Regional Impacts of Climate Change: Four Case Studies in the United States
The Pew Center has published a dozen previous reports on the environmental effects of climate change in various sectors across the United States. However, because climate impacts occur locally and can take many different forms in different places, Regional Impacts of Climate Change: Four Case Studies in the United States examines impacts of particular interest to different regions of the country.
Although sections of the report examine different aspects of current and projected impacts, a look across the sections reveals common issues that decision makers and planners are likely to face in learning to cope with climate change:
- In The Heat is On: Climate Change & Heatwaves in the Midwest, Kristie Ebi and Gerald Meehl find that Midwestern cities are very likely to experience more frequent, longer, and hotter heatwaves.
- According to Dominique Bachelet and her coauthors of The Importance of Climate Change for Future Wildfire Scenarios in the Western United States, wildfires are likely to increase in the West, continuing a dramatic trend already in progress.
- In Gulf Coast Wetland Sustainability in a Changing Climate, Robert Twilley explains that Gulf Coast wetlands provide critical ecosystems services to humanity, but sustaining these already fragile ecosystems will be increasingly difficult in the face of climate change.
- In Ramifications of Climate Change for Chespeake Bay Hypoxia, Donald Boesch and his colleagues warn that the Chesapeake Bay may respond to climate change with more frequent and larger low-oxygen “dead zone” events that damage fisheries and diminish tourist appeal.
These authors are leading thinkers and practitioners in their respective fields and provide authoritative views on what must be done to adapt to climate change and diminish the threats to our environmental support systems.
A key theme emerges from these four case studies: pre-existing problems caused by human activities are exacerbated by climate change, itself mostly a human-induced phenomenon. Fortunately, manmade problems are amenable to manmade solutions.
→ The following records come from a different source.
Computed values

Task: estimate the vdW-DF-cx result for ZrNi5As in P4/mmm.
Answer: D(E) averaged from about 0.4 eV below to about 0.4 eV above E<sub>F</sub> 0.435 states/eV per atom

Q: What does DFT-PBEsol give for the neutral point defect B<sub>i</sub> in yttrium copper silicide YCuSi in Pmmm, orthorhombic (supercell of 24 atoms)?
A: The D(E) averaged from about 0.4 eV below to about 0.4 eV above E<sub>F</sub> is 0.488 states/eV per atom.

Q: What does DFT (LDA) give for A15 Zr3Au in Pm-3n?
A: The D(E) averaged from about 0.4 eV below to about 0.4 eV above E<sub>F</sub> is 1.064 states/eV per atom.

Task: estimate the DFT-PBEsol result for the neutral point defect Ir<sub>i</sub> in Sr-Ir-In-Ga compound SrIrIn<sub>2</sub>Ga<sub>2</sub> in Pmma, orthorhombic (supercell of 24 atoms).
Answer: D(E) averaged from about 0.4 eV below to about 0.4 eV above E<sub>F</sub> 0.217 states/eV per atom

Q: What does AM05 give for SnGe8C in Cm?
A: The D(E) averaged from about 0.4 eV below to about 0.4 eV above E<sub>F</sub> is 0.129 states/eV per atom.

Task: estimate the DFT-r2SCAN result for the point defect Hg<sub>In</sub> in MgLa<sub>3</sub>Pt<sub>2</sub>AuIn<sub>2</sub> in Amm2, orthorhombic (substituted fraction x = 1/8).
Answer: D(E) averaged from about 0.4 eV below to about 0.4 eV above E<sub>F</sub> 0.611 states/eV per atom

Q: What does HSEsol give for the neutral point defect V<sub>Hf</sub> in hafnium zirconium nitride HfZr<sub>3</sub>N in Pm-3m, cubic (supercell of 40 atoms)?
A: The D(E) averaged from about 0.4 eV below to about 0.4 eV above E<sub>F</sub> is 0.645 states/eV per atom.

Q: What does DFT-PBEsol give for Co5CuAl6 in Cmmm?
A: The D(E) averaged from about 0.4 eV below to about 0.4 eV above E<sub>F</sub> is 0.545 states/eV per atom, the spin polarization P close to the Fermi level is 6.19 %, the G<sub>Hill</sub> is 78.60 GPa, the Young's modulus E in the Hill approximation is 205.6 GPa, the maximum local spin moment is 0.221 μ_B and the Poisson's ratio (Voigt–Reuss–Hill average) is 0.308.

Task: estimate the optB88-vdW result for the neutral point defect V<sub>Ir</sub> in Sr-Mg-Ir compound SrMg<sub>8</sub>Ir<sub>4</sub> in I4/mmm, tetragonal (supercell of 52 atoms) (remark: doubtful: the cell's symmetry or starting geometry may have kept it from a lower structure).
Answer: D(E) averaged from about 0.4 eV below to about 0.4 eV above E<sub>F</sub> 0.648 states/eV per atom

Q: What does r2SCAN+SOC give for the neutral point defect V<sub>Pd</sub> (site 3 of 7) in Pd-Cu-Bi compound Pd<sub>14</sub>CuBi in Amm2, orthorhombic (supercell of 32 atoms)?
A: The D(E) averaged from about 0.4 eV below to about 0.4 eV above E<sub>F</sub> is 1.248 states/eV per atom.

Q: What does DFT-r2SCAN give for the neutral point defect H<sub>i</sub> in vanadium nickel oxide V<sub>3</sub>NiO<sub>8</sub> in C2, monoclinic (supercell of 24 atoms)?
A: The D(E) averaged from about 0.4 eV below to about 0.4 eV above E<sub>F</sub> is 0.295 states/eV per atom, the spin polarization P close to the Fermi level is 0.03 %, the total spin moment m<sub>s</sub> of the cell is 4.912 μ_B and the maximum local spin moment is 1.447 μ_B.

Task: estimate the DFT-HSE06 result for a neutral C vacancy in Ta3V2CN4 in P-6m2 (40-atom cell).
Answer: D(E) averaged from about 0.4 eV below to about 0.4 eV above E<sub>F</sub> 0.226 states/eV per atom

Q: What does HSEsol give for Ga12Al6ON14As3 in P31m?
A: The D(E) averaged from about 0.4 eV below to about 0.4 eV above E<sub>F</sub> is 0.116 states/eV per atom.

Task: estimate the r2SCAN+SOC result for the point defect Ge<sub>Sb</sub> (next to 3 Ag) in barium silver gold antimonide Ba<sub>2</sub>AgAuSb<sub>2</sub> in P-6m2, hexagonal (substituted fraction x = 1/8).
Answer: D(E) averaged from about 0.4 eV below to about 0.4 eV above E<sub>F</sub> 0.226 states/eV per atom

Task: estimate the TM result for the point defect Re<sub>Zr</sub> in rock salt zirconium nitride (substituted fraction x = 1/16).
Answer: D(E) averaged from about 0.4 eV below to about 0.4 eV above E<sub>F</sub> 0.349 states/eV per atom

Q: What does DFT-r2SCAN give for Cs<sub>2</sub>VCl<sub>4</sub>Br<sub>2</sub> in I4/mmm, tetragonal (remark: doubtful: the run may have ended in a false, metastable or unconverged electronic or spin state)?
A: The D(E) averaged from about 0.4 eV below to about 0.4 eV above E<sub>F</sub> is 0.333 states/eV per atom, the spin polarization P close to the Fermi level is 98.66 % and the maximum local spin moment is 1.079 μ_B.

Task: estimate the DFT-r2SCAN result for the Ta-Mo-W-Co compound Ta<sub>6</sub>Mo<sub>3</sub>W<sub>2</sub>Co in Immm, orthorhombic.
Answer: D(E) averaged from about 0.4 eV below to about 0.4 eV above E<sub>F</sub> 0.604 states/eV per atom, G<sub>Hill</sub> 101.1 GPa, Young's modulus E in the Hill approximation 266.5 GPa, E<sub>mix</sub> (ref. Ta<sub>6</sub>Mo<sub>5</sub>Co and Ta<sub>6</sub>W<sub>5</sub>Co, both Immm) 5.397 meV atom⁻¹, Poisson's ratio (Voigt–Reuss–Hill average) 0.318 and aggregate compressional wave velocity V<sub>P</sub> 4.977 km/s

Q: What does r2SCAN+rVV10 give for a neutral In vacancy (5-fold site) in Ba4SrIn6 in P-6m2 (33-atom cell)?
A: The D(E) averaged from about 0.4 eV below to about 0.4 eV above E<sub>F</sub> is 0.577 states/eV per atom.

Q: What does r2SCAN+D3(BJ) give for the point defect Ge<sub>Ta</sub> (13-fold site) in tantalum selenide Ta<sub>2</sub>Se in P4/nmm, tetragonal (6.25% Ge doping)?
A: The D(E) averaged from about 0.4 eV below to about 0.4 eV above E<sub>F</sub> is 0.459 states/eV per atom.

Q: What does DFT-PBEsol give for the point defect Zr<sub>Y</sub> (site 2 of 2) in yttrium tin telluride Y<sub>3</sub>SnTe<sub>2</sub> in C2/m, monoclinic (substituted fraction x = 1/15)?
A: The D(E) averaged from about 0.4 eV below to about 0.4 eV above E<sub>F</sub> is 0.384 states/eV per atom.

Task: estimate the DFT-r2SCAN result for the neutral point defect N<sub>i</sub> in Ti<sub>4</sub>SiN<sub>2</sub> in Cmcm, orthorhombic (supercell of 42 atoms).
Answer: D(E) averaged from about 0.4 eV below to about 0.4 eV above E<sub>F</sub> 0.469 states/eV per atom

Q: What does HISS give for a neutral C interstitial in Ti5Ru6Al in Immm (24-atom cell) (remark: doubtful: the average over energy may be far from the value at the Fermi level itself, and can even change the other way)?
A: The D(E) averaged from about 0.4 eV below to about 0.4 eV above E<sub>F</sub> is 0.179 states/eV per atom.

Q: What does vdW-DF3-opt2 give for the point defect Zn<sub>Al</sub> (site 1 of 2) in scandium aluminum oxide Sc<sub>9</sub>Al<sub>3</sub>O<sub>2</sub> in P-3m1, trigonal (substituted fraction x = 1/6)?
A: The D(E) averaged from about 0.4 eV below to about 0.4 eV above E<sub>F</sub> is 0.851 states/eV per atom.

Q: What does DFT-PBEsol give for the point defect W<sub>Ti</sub> in L12 TiPt<sub>3</sub> in Pm-3m, cubic (substituted fraction x = 1/8) (remark: doubtful)?
A: The D(E) averaged from about 0.4 eV below to about 0.4 eV above E<sub>F</sub> is 0.933 states/eV per atom.

Task: estimate the DFT-PBEsol result for the point defect Fe<sub>Mo</sub> in Mo-Ir compound MoIr<sub>3</sub> in P6<sub>3</sub>/mmc, hexagonal (substituted fraction x = 1/6).
Answer: D(E) averaged from about 0.4 eV below to about 0.4 eV above E<sub>F</sub> 0.599 states/eV per atom, spin polarization P close to the Fermi level 3.00 %, total spin moment m<sub>s</sub> of the cell 4.162 μ_B and maximum local spin moment 3.005 μ_B

Task: estimate the DFT (LDA) result for the neutral point defect V<sub>As</sub> (site 2 of 2) in Al<sub>4</sub>NAs<sub>3</sub> in C2, monoclinic (supercell of 48 atoms).
Answer: D(E) averaged from about 0.4 eV below to about 0.4 eV above E<sub>F</sub> 0.164 states/eV per atom

Task: estimate the DFT-PBEsol result for the yttrium gallium antimonide Y<sub>10</sub>Ga<sub>3</sub>Sb<sub>3</sub> in P-62m, hexagonal.
Answer: D(E) averaged from about 0.4 eV below to about 0.4 eV above E<sub>F</sub> 0.818 states/eV per atom

Q: What does MS1 give for the neutral point defect H<sub>i</sub> in Be-W compound Be<sub>12</sub>W in I4/mmm, tetragonal (supercell of 52 atoms)?
A: The D(E) averaged from about 0.4 eV below to about 0.4 eV above E<sub>F</sub> is 0.159 states/eV per atom.

Q: What does DFT-PBEsol give for the Ca-Ir-Sn compound CaIrSn in P31m, trigonal?
A: The D(E) averaged from about 0.4 eV below to about 0.4 eV above E<sub>F</sub> is 0.503 states/eV per atom.

Q: What does DFT-r2SCAN give for VPt2Se4Te2 in C2/m?
A: The D(E) averaged from about 0.4 eV below to about 0.4 eV above E<sub>F</sub> is 0.380 states/eV per atom, the spin polarization P close to the Fermi level is 35.57 % and the maximum local spin moment is 1.777 μ_B.

Task: estimate the DFT-HSE06 result for the neutral point defect Y<sub>In</sub> in Y-Sc-In-Al compound YScInAl in P4mm, tetragonal (supercell of 32 atoms).
Answer: D(E) averaged from about 0.4 eV below to about 0.4 eV above E<sub>F</sub> 0.550 states/eV per atom

Task: estimate the r2SCAN+rVV10 result for a neutral Ti vacancy (14-fold site) in Ti6NiAl2 in P-62m (27-atom cell).
Answer: D(E) averaged from about 0.4 eV below to about 0.4 eV above E<sub>F</sub> 1.073 states/eV per atom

Climate change cannot be stopped entirely, but it can be limited significantly through national and international action to reduce the amount of greenhouse gases emitted to the atmosphere over the next several decades and thereafter, thus limiting climate change impacts. Managing those impacts requires that we adapt other human activities so that crucial resources, such as Gulf Coast wetlands or public emergency systems, continue to function effectively.
The papers in this volume offer insights into how we can adapt to a variety of major impacts that we can expect to face now and in decades to come.